2. The non-transitory computer-readable recording medium according to claim 1, the recording medium storing the machine learning program for causing the computer to execute the process further comprising:

for a preliminarily trained model that includes the plurality of preliminarily trained layers, replacing an output layer coupled to the final layer of the plurality of layers with the first output layer formed according to the downstream task; and

coupling the respective second output layers that have the same configuration as the first output layer to the respective outputs of the layers other than the final layer of the plurality of layers to generate the machine learning model.

3. A machine learning method comprising:

for a machine learning model that includes a plurality of preliminarily trained layers, a first output layer formed according to a downstream task and coupled to a final layer of the plurality of layers, and a plurality of second output layers that is coupled to respective outputs of layers other than the final layer of the plurality of layers and has a same configuration as the first output layer,

training only the first output layer and the second output layer of the machine learning model using the downstream task; and

training the entire machine learning model that includes the first output layer and the second output layer using the downstream task.
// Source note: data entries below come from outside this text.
Computed values

Crystal; Space group; System; Theory; Remark; Result
wurtzite CdTe; P6_3mc, #186; under uniaxial strain of -0.5% in the [1-100] direction; bond-order (force field); -; "strain energy per atom 0.118 meV per atom; axial stress under uniaxial loading (tensile positive) -0.199 GPa"
WTiO4; P21/c; +2% uniaxial strain along [100], other dimensions held; PET-OMat-S (machine-learned potential); -; "strain energy per atom 4.399 meV per atom; axial stress under uniaxial loading (tensile positive) 6.003 GPa"
Ti6CN5; P2/m, #10; (001) plane strained biaxially by +2.4%; CHGNet 0.3.0 (machine-learned potential); -; "strain energy per atom 10.14 meV per atom; average in-plane stress (σ_xx + σ_yy)/2 (tensile > 0) 7.002 GPa"
cubic diamond (C); -; (001) plane strained biaxially by -2%; CHGNet 0.3.0 (machine-learned potential); -; "strain energy per atom 8.417 meV per atom; average in-plane stress (σ_xx + σ_yy)/2 (tensile > 0) -12.33 GPa"
Ba3ZrTi2O9; Pmm2, #25; under uniaxial strain of -2% in the [001] direction; PET-OMAD-S (machine-learned potential); -; "strain energy per atom 2.726 meV per atom; axial stress under uniaxial loading (tensile positive) -3.372 GPa"
orthorhombic perovskite SrZrO3; Pnma, #62; +1.5% [010] uniaxial strain, lateral dimensions fixed; DFT (PBEsol); -; "strain energy per atom 2.542 meV per atom; axial stress under uniaxial loading (tensile positive) 4.061 GPa"
CdSnO3; C2/m; -1% biaxial strain in the (010) plane; SevenNet-l3i5 (machine-learned potential); -; "strain energy per atom 1.665 meV per atom; average in-plane stress (σ_xx + σ_yy)/2 (tensile > 0) -1.847 GPa"
TaNbO5; Pm, #6; under uniaxial strain of -2.25% in the [100] direction; MACE-MPA-0 (machine-learned potential); doubtful; "strain energy per atom 4.058 meV per atom; axial stress under uniaxial loading (tensile positive) -3.977 GPa"
BaAl4; I4/mmm, #139; (001) plane strained biaxially by +4.5%; SevenNet-l3i5 (machine-learned potential); -; "strain energy per atom 16.99 meV per atom; average in-plane stress (σ_xx + σ_yy)/2 (tensile > 0) 2.387 GPa"
SnO2; C2, #5; (001) plane strained biaxially by -1%; PET-OMAD-S (machine-learned potential); -; "strain energy per atom 0.506 meV per atom; average in-plane stress (σ_xx + σ_yy)/2 (tensile > 0) -0.290 GPa"
LuCrO3; Pnma; +3% biaxial strain in the (001) plane; DFT (PBEsol); "not the ground state; doubtful"; strain energy per atom 20.00 meV per atom
Pb2FeNbO6; P4/mmm, #123; (001) plane strained biaxially by +0.8%; MACE-MPA-0 (machine-learned potential); -; "strain energy per atom 1.510 meV per atom; average in-plane stress (σ_xx + σ_yy)/2 (tensile > 0) 2.229 GPa"
MgZn3O4; Pmm2; -1.6% uniaxial strain along [100]; DFT (PBE); -; "strain energy per atom 1.231 meV per atom; axial stress under uniaxial loading (tensile positive) -1.932 GPa"
TiSi2O6; C2; +0.5% biaxial strain in the (100) plane; MACE-MPA-0 (machine-learned potential); -; "strain energy per atom 0.174 meV per atom; average in-plane stress (σ_xx + σ_yy)/2 (tensile > 0) 0.358 GPa"
NbWAl10; P312; +1.5% biaxial strain in the (0001) plane; MACE-MPA-0 (machine-learned potential); -; "strain energy per atom 5.711 meV per atom; average in-plane stress (σ_xx + σ_yy)/2 (tensile > 0) 3.799 GPa"
bct Sn; I4/mmm; -1.2% biaxial strain in the (110) plane; GFN1-xTB (tight binding); doubtful: it relaxed to a cell whose proportions differ from the given one's by over 8%; "strain energy per atom 4.789 meV per atom; average in-plane stress (σ_xx + σ_yy)/2 (tensile > 0) -2.514 GPa"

4. The machine learning method according to claim 3, further comprising:

for a preliminarily trained model that includes the plurality of preliminarily trained layers, replacing an output layer coupled to the final layer of the plurality of layers with the first output layer formed according to the downstream task; and

coupling the respective second output layers that have the same configuration as the first output layer to the respective outputs of the layers other than the final layer of the plurality of layers to generate the machine learning model.